Duggan proposes plan to restore thousands of homes in Detroit and put Detroiters to work

Detroit mayor Mike Duggan laid out a new plan Tuesday to rid the city of neighborhood blight. 

The $250 million bond proposal comes after the city council rejected a similar plan last year, though Duggan says this plan is "dramatically revised."

"We have to do not just something to improve the neighborhoods. We've got to put Detroiters to work," Duggan said. So what if roughly 8,000 blighted homes that are structurally sound could be saved?

"This city cleared out so fast in the last decade that people left behind all kinds of structurally-sound buildings," Duggan said. "Our goal in November was to get the ones down that had to be demolished. We're changing that approach now."

Detroit city council is now considering the proposal - called Proposal N, for Neighborhoods, to be placed on the November ballot. If voters approve the plan Duggan says the city would sell the bonds in December and the first priority would be to clean out the vacant homes, install secure exterior coverings - not plywood - and fix any holes in roofs to prevent damage.

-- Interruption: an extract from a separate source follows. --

Calculated properties

crystal; system; functional; remark; result
substrate-free HfO2 film 6 cation layers thick, cut parallel to the (101) plane of the tetragonal P42/nmc crystal; indexed on a 3.6 × 3.6 × 5.2 Å cell, 1×2 cell, bare, doped with 2 Al for Hf and 1 O vacancy per 89 Å² cell, dopants in the second cation layer; PBEsol on r²SCAN+rVV10 geometries; "not checked against measurements; the doped film is only metastable"; "Al incorporation energy with corundum as the source and monoclinic HfO2 as the sink 0.263 eV per Al; doping-induced change in the vacuum level difference (dopant-side surface minus opposite surface) -0.74 eV"
free-standing ZrO2 slab (parent phase: polar orthorhombic Pca21, orientation: (100), cation layers: 6); aluminum substituted for zirconium in the outermost cation layer, 2 Al and 1 oxygen vacancy per 51 Å² (1×2) cell, bare surfaces, polar axis along c; LDA on r²SCAN+rVV10 geometries; not checked against measurements; "Al incorporation energy with corundum as the source and monoclinic ZrO2 as the sink 0.074 eV per Al; doping-induced change in the vacuum level difference (dopant-side surface minus opposite surface) 0.47 eV"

"We lose them to vandals, we lose them to arson, we lose them to weather. This house just last August on Hamburg was absolutely salvageable and less than a year later it's gone," he said. 

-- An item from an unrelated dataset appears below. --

ordered Al0.75In0.25N (No. 215) was studied in HSE (remark: doubtful: it includes the strain energy of another functional's geometry), where its excess enthalpy over a mechanical mixture of F-43m AlN and F-43m InN equals 59.13 meV/atom.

Duggan said while the federal Hardest Hit program paid for about 15,000 demolitions it didn't allow any of that money to be used to rehabilitate homes that could be saved.

"This is a social and economic and an environmental justice issue that we can address now," Detroit city council member Scott Benson said. 

Duggan is also promising no property tax increases and that over 50% of all construction contracts will go to Detroit companies, adding that Detroiters must make up 51% of the workforce.

"This will help and be a model, I believe, to keep people in Detroit and bring people back to Detroit," said council member Andre Spivey.